Sometimes I feel like Marty McFly.
Just an average guy (girl.) Average family. A couple good friends. A good doctor. A nice girl (guy.) Perpetually late. A student of life. Just trying to get my darn loud band together.
Everything is moving along normally. I’m not sad. I’m not angry. I’m just there. And then unexpectedly one night I end up running from some Libyan terrorists and find myself in the past.
Trespassing on the past, as one of those good friends would say.
It’s all familiar because it’s where I came from. But everything is different now and I’m in this parked car with my mother.
And because I’ve trespassed on the past the future has changed. A whole fucking lot.
But I have a window to the world that Marty didn’t have. Instead of standing on a stage with a fading picture of my siblings slipped in between Marvin Berry’s guitar strings while my hand starts to disappear, I watch helplessly from my desktop as images spring up from the good friends in front of me and I am slowly erased from existence. They’re the same people. The same places. But they’ve all changed. I’m not there. I’m not with them. I’ve hit the Rolls Royce. I’m fired. Thanks Needles.

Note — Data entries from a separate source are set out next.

DFT results

r2SCAN-D4//ωB97X-D3(BJ) predicts that P⁻ formation from gaseous P(SiH3) by electron attachment with loss of neutral SiH3 (remark: not checked against measurements) has a thermochemical threshold at 0 K of 1.85 eV.
r2SCAN meta-GGA gives 3C-SiC (space group F-43m) with 0.926% of the C atoms replaced by B (4.5×10²⁰ cm⁻³) (regularly spaced neutral dopants, constrained to the pristine r2SCAN cell, no SO coupling) (remark: not checked against measurements; its carriers are neither clearly free nor bound; the valence band edge is ill-defined) a doping-induced shift of the lowest level of the split valence band edge (minority spin) of -0.130 eV, a lowest E_v sublevel spectral weight (minority spin) of 48 %, a ΔE_VBM (doped − undoped, 2nd-lowest sublevel, minority spin) of 0.216 eV and a minority-spin spectral weight of the second-lowest VBM sublevel of 50 %.
B3LYP-D4/C-PCM with 12 explicit outer waters gives [NbO(OH)4(H2O)]⁻ in aqueous solution (octahedral structure, 2S + 1 = 1) a Nb–oxo bond length (avg.) of 1.773 angstrom, an average Nb–O distance to the hydroxo ligands of 2.014 angstrom, a Nb–water bond distance (avg.) of 2.442 angstrom, a ⟨n_HB⟩ donated to outer-shell waters of 5.5 and an average number of H-bonds accepted from outer-shell waters of 8.
optB88-vdW//r2SCAN+rVV10 predicts that the reaction [C2H5O]* + Hf(MeCp)2Me(OMe) → Me* + [C2H5O]Hf(MeCp)2(OMe) (Hf(MeCp)2Me(OMe) = methoxo(methyl)bis(methylcyclopentadienyl)hafnium) at a full inhibitor layer of ethanol (bound by EtOH → C2H5O* + ½ H2; 5.7 per nm²) on bare ruthenium(0001) (A = 1.57 nm² per cell) (remark: not checked against measurements; an unconfirmed saddle) has an apparent activation energy relative to the separated reactants of 1.38 eV and an energy barrier with respect to the adsorbed state of 2.21 eV.
r2SCAN+rVV10 predicts that SiH3(NiPr2) on hydroxylated α-cristobalite SiO2(101) with 4.9 Q3 silanols per nm² (coverage 0.61 × 10¹⁴ cm⁻², molecular state) has a slab deformation energy of 0.14 eV, an E_def(adsorbate) of 0.09 eV, a ΔE_int of the deformed adsorbate and slab of -1.03 eV and a change in nonlocal dispersion energy on adsorption of -0.38 eV.
B2GP-PLYP-D3(BJ)//ωB97X-D3(BJ) gives the gas-phase dissociation Ir(EtCp)(cod) → Ir(cod) + EtCp (cod: 1,5-cyclooctadiene) (remark: not checked against measurements) a bond dissociation energy D_0 of 5.30 eV.
r2SCAN + Boltzmann transport with a constant relaxation time predicts that ScPt2Si [Cmcm] (r2SCAN structure, axes a < c < b) (remark: this method missed its lab check on Hall coefficients for a constant mean free path; a component's sign depends on the scattering that is assumed; so anisotropic that a polycrystal's value can lie far from the mean) has a weak-field ordinary Hall coefficient at 295 K with the magnetic field along the a axis of -2.93 ×10⁻¹⁰ m³/C, a low-field Hall coefficient R_0 for H ∥ b at T = 295 K of 2.27 ×10⁻¹⁰ m³/C, a low-field ordinary R_H (295 K, H ∥ c) of 2.40 ×10⁻¹⁰ m³/C and a direction-averaged ordinary low-field Hall coefficient R_H at 295 K (negative for electrons) of 0.579 ×10⁻¹⁰ m³/C.
ωB97X-D3(BJ) gives gaseous NbF4⁺ (singlet, cation of: niobium tetrafluoride) a stockholder (Hirshfeld) charge on Nb of 1.46 e and a Hirshfeld partial charge on each fluorine atom of -0.12 e.
rev-vdW-DF2 predicts that Mo((CH3)3CN)2(N(CH3)2)N adsorbed on Mo/N-terminated β-Mo2N(001) (remark: this method missed its lab check; the program warned about an electronic state) has a ΔE_form (ref. Mo(s), CH4(g), NH3(g), H2(g)) of 3.85 eV.
r2SCAN meta-GGA gives a regular Hf-O bond near the interface of orthorhombic Hf0.5Zr0.5O2(100) on amorphous SiO2 (0.2 Å into the orthorhombic Hf0.5Zr0.5O2 from interface 1, total charge 0, reaction: among the atoms of Hf-O + H2O, a step that breaks Hf-O, O-Si and O-H and forms O-H) (remark: one path at one site in one model; a more direct path may be much lower; only H's modes are counted; not checked against measurements) a change in forward barrier height due to zero-point energy, for hydrogen of -0.144 eV, a zero-point correction to the forward migration or reaction barrier for ²H of -0.102 eV, a change in reverse barrier height due to zero-point energy, H case of -0.139 eV, a zero-point shift of the backward barrier, ²H of -0.098 eV, a zero-point energy contribution to ΔE of reaction, with hydrogen of -0.005 eV and a ΔE_ZPE (reaction, D) of -0.004 eV.
rev-vdW-DF2 predicts that layer of I adatoms on the (0001) surface of Ti5Si3 with mixed Si-Ti termination (in-plane cell area 1.44 nm²) has a work function at a coverage of 2.1 per nm² of 4.44 eV, a layer-averaged Bader charge of the adsorbates at a surface density of 2.1 nm⁻² of -0.58 e, a work function at a coverage of 4.2 per nm² of 5.11 eV, a layer-averaged Bader charge of the adsorbates at a surface density of 4.2 nm⁻² of -0.47 e, a work function at a coverage of 6.3 per nm² of 5.58 eV and a layer-averaged Bader charge of the adsorbates at a surface density of 6.3 nm⁻² of -0.38 e.
HSE06 ΔSCF on r2SCAN+rVV10 geometries predicts that a Si atom (bonded to 2 N and 2 C) of intact adsorbed SiMe2(NMe2)2 on amorphous HfO2 with 6.7 OH per nm² (coverage 0.84 per nm²) (remark: not checked against measurements; one small patch, and a learned potential made the glass) has a Si 2p3/2 BE shift vs. Si bonded to 2 N and 2 C in Me2Si(NMe2)2(g) of -0.35 eV.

I reach out for Doc. I find him. Doc is the same in the past and the future. We’re the present. He’s with me. Him and the LeBaron. DeLorean. Whatever.
But around me everything has shifted. We’re more fit and better looking. The book has hit the shelves. We have the 4 x 4 we always wanted. He’s working for us now. I beat him in tennis today.
Is it better? It’s good. Damn good. But those pictures. They were good, too.
I have no moral here. It is what it is. I guess I’m just saying. I guess it’s just something I noticed.
Sometimes I feel like Marty McFly.
Or maybe it was Scott Howard.
What were we talking about again?

Yeah, I know.
As Alanis observed: life has a funny way.
Great post!! (But it was the Libyans, not the Lebanese.) God, I love that movie.
I know that. Damn. I can’t believe I screwed that up.